Avoid Creating Unnecessary Objects

This item sounds simple, yet performance loss often starts here.

Classic Mistake: Redundant Allocation

String s = new String("Java Best Practices!"); // avoid        

Better form:

String s = "Java Best Practices!";        

What changes:

• First version allocates a new heap object every execution.
• Second version reuses a single interned instance from the string pool.

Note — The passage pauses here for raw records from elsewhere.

Simulation summary

1. La₃YTe₆ [Pnnm, no. 58]: r²SCAN+rVV10 average Bader volume of La 23.4 Å³, average Bader volume of Y 16.1 Å³, average Bader volume of Te 41.6 Å³
2. CaMg₄Ge₂ [P4₂/mnm, no. 136]: r2SCAN meta-GGA average Bader volume of Ca 16.0 Å³, average Bader volume of Mg 8.6 Å³, average Bader volume of Ge 48.0 Å³
3. VMnPd₁₄ [P4/mmm, no. 123]: r2SCAN meta-GGA average Bader volume of V 9.9 Å³, average Bader volume of Mn 10.5 Å³, average Bader volume of Pd 15.4 Å³
4. MgRh2O4 [Pnma]: r2SCAN meta-GGA average Bader volume of Mg 4.9 Å³, average Bader volume of Rh 11.7 Å³, average Bader volume of O 10.5 Å³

In the lab, bulk TiO2 (anatase, I41/amd) shows a band gap of 3.2 eV. According to r2SCAN+rVV10, the (110) surface of anatase (TiO$_{2}$) (9.3 Å film) has a calculated E$_{g}$ of 2.64 eV. At the revPBE+D3(BJ) level, trigonal ordered In$_{0.5}$Ga$_{0.5}$Se (P-3m1, No. 164) shows a hole conductivity effective mass (directional harmonic mean) of 0.169 m₀.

Computed values

compound & space group & case & theory & median heat-carrier speed in the least thermally conductive direction [km/s] & median phonon lifetime (heat-carrying modes, minimum-κ direction) [ps] \\
\hline
Cl$_{3}$Y & C2/m & evaluated at temperature T = 300 K & r2SCAN+rVV10 & 0.98 & 7.0 \\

At the r2SCAN level, an Au2CuGaSc4(11-20) slab (R-3m, no. 166) (9.4 Å slab) shows a work function of 3.71 eV.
Calculated properties

Crystal & Space group & System & Method & Remark & Surface formation energy [J m⁻²] \\
\hline
NbRh2Al & P4/mmm & (110) surface, 6.1 Å slab & DFT-HSE06 & doubtful: it includes the strain energy of another functional's geometry & 2.49 \\
Mn3Ga4 & R-3m & (10-11) surface, 3.5 Å slab & DFT-r2SCAN & - & 1.15 \\
BaScAuS3 & P2_1/m & (010) surface, 7.8 Å slab & DFT-PBEsol & - & 0.51 \\
chalcopyrite CuGaTe2 & - & (110) surface, 4.2 Å slab & DFT (LDA) & doubtful: it includes the strain energy of another functional's geometry & 0.51 \\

Inside a loop running one million iterations, the first version produces one million unused objects and extra GC pressure.

Hidden Cost: Autoboxing

Object creation hides behind syntax.

Long sum = 0L;
for (long i = 0; i < Integer.MAX_VALUE; i++) {
    sum += i;
}        

sum uses Long while i uses primitive long.

Each iteration triggers:

• Unboxing sum to long
• Addition
• Boxing result into a new Long

Result: billions of temporary objects under load.

Correct form:

long sum = 0L;
for (long i = 0; i < Integer.MAX_VALUE; i++) {
    sum += i;
}        

No boxing. No allocation. Stable throughput.

Example

Pricing engines loop through millions of cash flows.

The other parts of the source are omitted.